- ASSIGNMENT -
For the entries that follow, restate word for word the line containing "MnₓPd₁₋ₓNiAs (x = 0.722)", the line containing "vdW-DF-cx predicts that", and every line that lies between them.

Saved entries
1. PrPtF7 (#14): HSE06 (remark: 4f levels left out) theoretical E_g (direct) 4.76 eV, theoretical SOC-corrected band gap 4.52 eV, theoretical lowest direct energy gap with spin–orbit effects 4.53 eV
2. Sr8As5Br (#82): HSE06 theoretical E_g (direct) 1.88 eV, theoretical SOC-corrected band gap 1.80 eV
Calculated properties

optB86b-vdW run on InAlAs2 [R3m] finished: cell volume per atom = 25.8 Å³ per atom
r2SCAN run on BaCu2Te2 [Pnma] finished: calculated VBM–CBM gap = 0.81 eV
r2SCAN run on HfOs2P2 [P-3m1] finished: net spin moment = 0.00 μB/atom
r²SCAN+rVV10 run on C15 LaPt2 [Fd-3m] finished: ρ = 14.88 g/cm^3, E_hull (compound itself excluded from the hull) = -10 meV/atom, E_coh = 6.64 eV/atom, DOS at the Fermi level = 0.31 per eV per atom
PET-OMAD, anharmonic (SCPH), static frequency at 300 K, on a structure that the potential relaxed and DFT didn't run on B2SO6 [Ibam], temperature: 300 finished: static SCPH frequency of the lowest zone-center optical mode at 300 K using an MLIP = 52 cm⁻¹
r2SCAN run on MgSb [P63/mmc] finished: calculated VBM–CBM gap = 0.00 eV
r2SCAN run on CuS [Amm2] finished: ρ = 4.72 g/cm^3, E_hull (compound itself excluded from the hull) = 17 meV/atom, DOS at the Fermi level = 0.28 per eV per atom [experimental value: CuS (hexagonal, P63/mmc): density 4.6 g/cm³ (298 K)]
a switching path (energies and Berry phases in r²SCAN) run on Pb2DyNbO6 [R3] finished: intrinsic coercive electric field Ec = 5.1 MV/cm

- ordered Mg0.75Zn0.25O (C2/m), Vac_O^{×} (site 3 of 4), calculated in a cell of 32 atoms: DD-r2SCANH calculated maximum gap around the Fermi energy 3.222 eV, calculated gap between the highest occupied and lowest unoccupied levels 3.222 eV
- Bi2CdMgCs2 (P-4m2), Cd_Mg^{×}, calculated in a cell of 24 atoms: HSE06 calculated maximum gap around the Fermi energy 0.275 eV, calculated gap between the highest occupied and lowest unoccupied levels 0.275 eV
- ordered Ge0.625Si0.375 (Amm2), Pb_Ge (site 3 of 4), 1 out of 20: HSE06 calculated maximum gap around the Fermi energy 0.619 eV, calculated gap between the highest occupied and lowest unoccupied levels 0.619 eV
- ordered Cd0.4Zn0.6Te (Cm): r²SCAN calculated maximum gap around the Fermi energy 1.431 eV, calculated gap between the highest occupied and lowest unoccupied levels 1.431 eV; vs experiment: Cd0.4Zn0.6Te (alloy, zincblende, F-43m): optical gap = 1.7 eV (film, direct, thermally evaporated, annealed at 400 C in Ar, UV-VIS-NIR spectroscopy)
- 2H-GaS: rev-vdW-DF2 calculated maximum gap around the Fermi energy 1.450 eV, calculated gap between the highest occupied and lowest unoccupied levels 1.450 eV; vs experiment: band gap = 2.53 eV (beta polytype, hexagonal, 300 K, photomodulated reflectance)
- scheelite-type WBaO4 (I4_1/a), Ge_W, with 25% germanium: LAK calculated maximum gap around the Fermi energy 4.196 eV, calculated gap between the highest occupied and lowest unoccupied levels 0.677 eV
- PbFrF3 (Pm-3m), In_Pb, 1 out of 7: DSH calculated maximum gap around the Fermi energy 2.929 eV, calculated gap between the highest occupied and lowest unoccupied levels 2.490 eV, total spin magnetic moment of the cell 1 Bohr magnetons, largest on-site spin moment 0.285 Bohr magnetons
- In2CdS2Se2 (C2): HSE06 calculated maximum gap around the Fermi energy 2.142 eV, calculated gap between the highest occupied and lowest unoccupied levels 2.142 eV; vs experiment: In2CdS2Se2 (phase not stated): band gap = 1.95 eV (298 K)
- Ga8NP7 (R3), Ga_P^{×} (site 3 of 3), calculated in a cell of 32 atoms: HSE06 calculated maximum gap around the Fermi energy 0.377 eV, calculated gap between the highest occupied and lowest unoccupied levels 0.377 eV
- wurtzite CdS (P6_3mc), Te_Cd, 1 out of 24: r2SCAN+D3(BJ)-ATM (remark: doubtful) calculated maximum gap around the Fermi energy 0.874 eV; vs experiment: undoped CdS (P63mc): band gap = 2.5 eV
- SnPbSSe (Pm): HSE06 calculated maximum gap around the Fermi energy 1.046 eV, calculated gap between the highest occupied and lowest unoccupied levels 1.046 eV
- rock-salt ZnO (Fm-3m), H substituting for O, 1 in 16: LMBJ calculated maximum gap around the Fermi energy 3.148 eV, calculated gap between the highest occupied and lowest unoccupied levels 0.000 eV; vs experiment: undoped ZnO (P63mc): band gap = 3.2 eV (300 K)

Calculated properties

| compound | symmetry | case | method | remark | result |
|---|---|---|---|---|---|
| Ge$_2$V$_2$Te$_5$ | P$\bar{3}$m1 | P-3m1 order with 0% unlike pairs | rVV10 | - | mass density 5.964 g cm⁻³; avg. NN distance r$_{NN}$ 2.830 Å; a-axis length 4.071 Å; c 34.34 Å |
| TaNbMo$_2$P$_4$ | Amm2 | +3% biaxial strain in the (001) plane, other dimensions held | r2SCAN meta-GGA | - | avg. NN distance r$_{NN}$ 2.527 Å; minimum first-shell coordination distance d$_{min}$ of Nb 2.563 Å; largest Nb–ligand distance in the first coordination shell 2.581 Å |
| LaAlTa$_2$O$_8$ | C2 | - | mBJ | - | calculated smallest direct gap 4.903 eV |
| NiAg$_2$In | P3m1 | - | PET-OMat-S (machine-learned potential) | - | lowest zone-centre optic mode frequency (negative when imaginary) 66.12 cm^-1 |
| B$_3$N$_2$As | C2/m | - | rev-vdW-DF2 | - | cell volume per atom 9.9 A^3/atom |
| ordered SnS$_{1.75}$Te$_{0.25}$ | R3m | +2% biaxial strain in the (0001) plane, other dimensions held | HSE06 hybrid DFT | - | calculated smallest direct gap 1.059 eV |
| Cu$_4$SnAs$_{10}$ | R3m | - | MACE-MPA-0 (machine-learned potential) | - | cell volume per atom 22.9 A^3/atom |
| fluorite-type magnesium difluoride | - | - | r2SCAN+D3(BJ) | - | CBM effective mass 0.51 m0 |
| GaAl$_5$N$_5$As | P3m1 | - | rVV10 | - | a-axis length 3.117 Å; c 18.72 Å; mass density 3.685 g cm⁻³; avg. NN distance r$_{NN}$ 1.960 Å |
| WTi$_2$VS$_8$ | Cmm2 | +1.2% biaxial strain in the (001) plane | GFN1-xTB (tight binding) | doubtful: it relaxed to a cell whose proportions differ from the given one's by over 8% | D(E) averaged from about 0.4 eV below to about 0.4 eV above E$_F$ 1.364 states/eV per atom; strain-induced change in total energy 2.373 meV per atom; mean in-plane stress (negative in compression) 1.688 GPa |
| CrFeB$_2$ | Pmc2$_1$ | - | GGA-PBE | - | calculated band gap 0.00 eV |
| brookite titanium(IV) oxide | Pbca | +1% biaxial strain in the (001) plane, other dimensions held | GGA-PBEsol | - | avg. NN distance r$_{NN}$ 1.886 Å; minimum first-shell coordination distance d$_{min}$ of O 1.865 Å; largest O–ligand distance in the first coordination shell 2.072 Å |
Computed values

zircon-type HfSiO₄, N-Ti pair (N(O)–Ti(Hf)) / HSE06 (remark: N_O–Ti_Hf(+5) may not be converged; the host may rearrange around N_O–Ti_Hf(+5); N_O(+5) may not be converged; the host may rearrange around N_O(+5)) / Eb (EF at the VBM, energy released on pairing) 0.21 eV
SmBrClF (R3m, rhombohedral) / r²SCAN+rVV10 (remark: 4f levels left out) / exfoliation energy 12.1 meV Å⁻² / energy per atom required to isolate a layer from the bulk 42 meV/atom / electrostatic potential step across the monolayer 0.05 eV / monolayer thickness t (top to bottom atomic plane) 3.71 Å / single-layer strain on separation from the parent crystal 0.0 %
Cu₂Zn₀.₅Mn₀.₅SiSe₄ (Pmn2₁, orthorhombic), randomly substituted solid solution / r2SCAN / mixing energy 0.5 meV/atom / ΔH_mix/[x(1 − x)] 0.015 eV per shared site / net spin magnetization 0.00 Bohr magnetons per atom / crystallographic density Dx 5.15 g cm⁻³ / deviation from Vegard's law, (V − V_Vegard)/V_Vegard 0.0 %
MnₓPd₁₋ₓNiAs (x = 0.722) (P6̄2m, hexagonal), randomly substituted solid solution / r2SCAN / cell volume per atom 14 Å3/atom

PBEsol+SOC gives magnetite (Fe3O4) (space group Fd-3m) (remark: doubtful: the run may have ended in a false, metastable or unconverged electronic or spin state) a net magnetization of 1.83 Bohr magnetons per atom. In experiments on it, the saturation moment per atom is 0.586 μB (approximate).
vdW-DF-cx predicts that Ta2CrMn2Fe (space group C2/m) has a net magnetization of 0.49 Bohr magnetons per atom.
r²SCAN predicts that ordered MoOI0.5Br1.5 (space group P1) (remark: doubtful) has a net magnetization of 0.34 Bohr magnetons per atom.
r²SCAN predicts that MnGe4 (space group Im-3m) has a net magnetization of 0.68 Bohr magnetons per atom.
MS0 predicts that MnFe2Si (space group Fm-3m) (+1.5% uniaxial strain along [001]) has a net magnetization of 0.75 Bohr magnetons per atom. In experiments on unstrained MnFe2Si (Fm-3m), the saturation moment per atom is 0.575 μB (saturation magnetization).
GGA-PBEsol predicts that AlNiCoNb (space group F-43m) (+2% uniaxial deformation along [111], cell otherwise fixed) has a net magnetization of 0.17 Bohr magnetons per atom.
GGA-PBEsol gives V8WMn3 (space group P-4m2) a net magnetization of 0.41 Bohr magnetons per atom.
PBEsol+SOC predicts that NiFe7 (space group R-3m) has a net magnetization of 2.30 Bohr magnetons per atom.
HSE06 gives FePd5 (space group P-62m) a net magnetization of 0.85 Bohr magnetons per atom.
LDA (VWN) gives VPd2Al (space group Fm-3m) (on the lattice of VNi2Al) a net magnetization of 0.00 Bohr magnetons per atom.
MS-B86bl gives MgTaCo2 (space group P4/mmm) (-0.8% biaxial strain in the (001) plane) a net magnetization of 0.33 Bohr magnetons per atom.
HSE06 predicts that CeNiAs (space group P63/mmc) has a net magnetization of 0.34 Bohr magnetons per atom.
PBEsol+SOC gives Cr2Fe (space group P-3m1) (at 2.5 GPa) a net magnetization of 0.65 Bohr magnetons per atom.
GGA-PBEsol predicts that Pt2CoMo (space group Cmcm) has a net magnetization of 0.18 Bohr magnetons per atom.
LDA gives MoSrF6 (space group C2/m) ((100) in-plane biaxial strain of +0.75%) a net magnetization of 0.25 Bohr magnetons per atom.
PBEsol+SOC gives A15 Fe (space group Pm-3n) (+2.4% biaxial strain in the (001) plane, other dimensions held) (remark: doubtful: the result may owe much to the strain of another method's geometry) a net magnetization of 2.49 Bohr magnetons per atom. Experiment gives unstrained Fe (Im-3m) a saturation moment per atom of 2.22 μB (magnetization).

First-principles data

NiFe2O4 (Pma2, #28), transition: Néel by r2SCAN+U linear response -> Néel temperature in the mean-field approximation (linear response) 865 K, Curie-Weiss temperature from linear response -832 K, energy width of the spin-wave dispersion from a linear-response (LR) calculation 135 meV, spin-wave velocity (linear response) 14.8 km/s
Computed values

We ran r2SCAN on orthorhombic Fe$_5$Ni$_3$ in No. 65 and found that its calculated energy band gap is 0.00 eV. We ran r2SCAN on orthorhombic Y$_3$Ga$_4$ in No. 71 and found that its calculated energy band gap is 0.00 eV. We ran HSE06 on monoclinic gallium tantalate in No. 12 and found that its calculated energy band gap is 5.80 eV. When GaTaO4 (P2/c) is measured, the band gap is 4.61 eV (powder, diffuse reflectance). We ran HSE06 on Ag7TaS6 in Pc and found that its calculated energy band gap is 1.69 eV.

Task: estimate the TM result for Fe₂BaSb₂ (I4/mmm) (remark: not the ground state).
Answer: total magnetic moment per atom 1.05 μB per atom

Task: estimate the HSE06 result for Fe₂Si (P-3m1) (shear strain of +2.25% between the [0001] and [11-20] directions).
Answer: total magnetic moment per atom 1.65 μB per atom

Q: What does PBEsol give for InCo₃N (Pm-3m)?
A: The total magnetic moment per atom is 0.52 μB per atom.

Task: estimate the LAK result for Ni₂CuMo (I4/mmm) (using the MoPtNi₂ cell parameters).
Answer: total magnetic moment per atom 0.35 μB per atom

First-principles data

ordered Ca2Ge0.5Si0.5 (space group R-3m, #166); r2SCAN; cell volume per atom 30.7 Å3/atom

- TASK SOLUTION -
MnₓPd₁₋ₓNiAs (x = 0.722) (P6̄2m, hexagonal), randomly substituted solid solution / r2SCAN / cell volume per atom 14 Å3/atom

PBEsol+SOC gives magnetite (Fe3O4) (space group Fd-3m) (remark: doubtful: the run may have ended in a false, metastable or unconverged electronic or spin state) a net magnetization of 1.83 Bohr magnetons per atom. In experiments on it, the saturation moment per atom is 0.586 μB (approximate).
vdW-DF-cx predicts that Ta2CrMn2Fe (space group C2/m) has a net magnetization of 0.49 Bohr magnetons per atom.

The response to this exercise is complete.